The GET /chat/{room} method has an optional @RequestParam called next where the client can send the next page state. Such a request would look like this:

GET /chat/cats?next=002400100000001c00080000015611882(...)

The Cassandra page state is a long hexadecimal string that informs Cassandra which rows can be skipped.

So let’s now take a look at the complete select function in the repository:

    public ChatPage selectChat(String room, String page) {
        //Create select statement
        Select select = QueryBuilder
                .select(FIELD_ROOM, FIELD_TIMESTAMP, FIELD_USER, FIELD_MESSAGE)
                .from(TABLE_CHAT);
        select.where(eq(FIELD_ROOM, room));
        select.setFetchSize(FETCH_SIZE);

        //If we have a 'next' page set we deserialise it and add it to the select
        //statement
        if(page != null) {
            select.setPagingState(PagingState.fromString(page));
        }

        //Used to map rows to Chat domain objects
        CassandraConverter converter = cassandra.getConverter();

        //Execute the query
        ResultSet resultSet = cassandra.getSession().execute(select);

        //Get the next paging state
        PagingState newPagingState = resultSet.getExecutionInfo().getPagingState();
        //The number of rows that can be read without fetching
        int remaining = resultSet.getAvailableWithoutFetching();

        List<Chat> chats = new ArrayList<>(FETCH_SIZE);

        for (Row row : resultSet) {
            //Convert rows to chat objects
            Chat chat = converter.read(Chat.class, row);

            chats.add(chat);

            //If we can't move to the next row without fetching we break
            if (--remaining == 0) {
                break;
            }
        }

        //Serialise the next paging state
        String serializedNewPagingState = newPagingState != null ?
		newPagingState.toString() :
		null;

        //Return an object with a list of chat messages and the next paging state
        return new ChatPage(chats, serializedNewPagingState);
    }

You might notice that we use the raw Cassandra session here. The Spring CassandraTemplate currently does not seem to support paging that well.

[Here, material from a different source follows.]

In that state, with one unpaired electron and 51% of the atoms' spin on two Si, it has 2 O at 1.81 to 2.11 Å, and one O atom has moved 1.5 Å off its site.", "At a charge of −3 the search's last stage found a form 0.2 eV lower in PBEsol. It isn't counted, since it distorted the crystal as a whole or didn't settle in r²SCAN, so such a state isn't ruled out, and the energy and levels at that charge may be off by as much. At a charge of −1 or −3 the defect has more electrons than its kind usually holds. The extra electrons may be trapped on the host's atoms beside it, and no run shows whether they would be lower if trapped far away. The search stops at a charge of −3, though the defect may have room for more electrons. So a level may be missing where the Fermi level is high.", "In our tests on nine oxides of Zn, Cd or main-group metals, DD-RSH-CAM's gap was always wider than the measured one, by 0.7 eV on average. So this gap may be too wide, and levels may lie nearer one edge or both than is given."]}, "run_times": ["HSE06 single point, with a search for lower states, in our DFT code, 2 runs (80 to 81 atoms): 15 to 17 s each on one H200.", "HSE06 relaxation, with a search for lower states, in our DFT code, 7 runs (80 to 81 atoms): 10 to 19 s each on one H200.", "HSE06 band edges of the host in our DFT code (10 atoms): 11 s on 16 vCPUs (AMD EPYC).", "DD-RSH-CAM single point, with a search for lower states, in our DFT code, 2 runs (80 to 81 atoms): 17 to 21 s each on one H200.", "DD-RSH-CAM relaxation, with a search for lower states, in our DFT code, 7 runs (80 to 81 atoms): 17 to 33 s each on one H200.", "DD-RSH-CAM band edges of the host in our DFT code (10 atoms): 16 s on 16 vCPUs (AMD EPYC).", "HSE06 relaxation, with a search for lower states, in our DFT code (81 atoms): 422 s on 8 vCPUs (AMD EPYC).", "DD-RSH-CAM relaxation, with a search for lower states, in our DFT code (81 atoms): 629 s on 8 vCPUs (AMD EPYC).", "HSE06 single point of a reference in our DFT code (1 atoms): 10 s on 8 vCPUs (AMD EPYC).", "r²SCAN single point, with a search for lower states, in our DFT code, 4 runs (80 to 81 atoms): 33 to 55 s each on 8 vCPUs (AMD EPYC).", "r²SCAN single point of a reference in our DFT code (1 atoms): 3 s on 8 vCPUs (AMD EPYC).", "G₀W₀ of the host in our DFT code (10 atoms): 10 s on 16 vCPUs (AMD EPYC).", "G₀W₀ of a doped supercell in our DFT code, 2 runs (81 atoms): 102 to 257 s each on 16 vCPUs (Intel Xeon)."]}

Hopefully the inline comments explain the flow well enough. The main difference between just mapping a result to a list of domain objects is that here you have to iterate over part of the ResultSet manually. It is however not hard to create a generic helper that does the same thing so I expect this to be added to the CassandraTemplate quite soon. When the ChatPage object is returned from our API it looks something like this:

{
  "chats": [
    {
      "user": "Simon",
      "room": "cats",
      "message": "Message 4 cats rock!",
      "timestamp": "2016-07-24T14:57:37.090Z"
    },
    ...
  ],
  "next": "002500100000001d0008000001561d6953ec00000553696..."
}

Our service client can use the 'next' value as the paging state for the next page on the next request. This way all state is kept on the client.

Conclusion

When you’re accustomed to Spring’s CassandraTemplate class doing paging on large result sets requires a substantial amount of extra work. It is however a very powerful feature that is solid and easy to implement once you get over the hurdle of understanding it.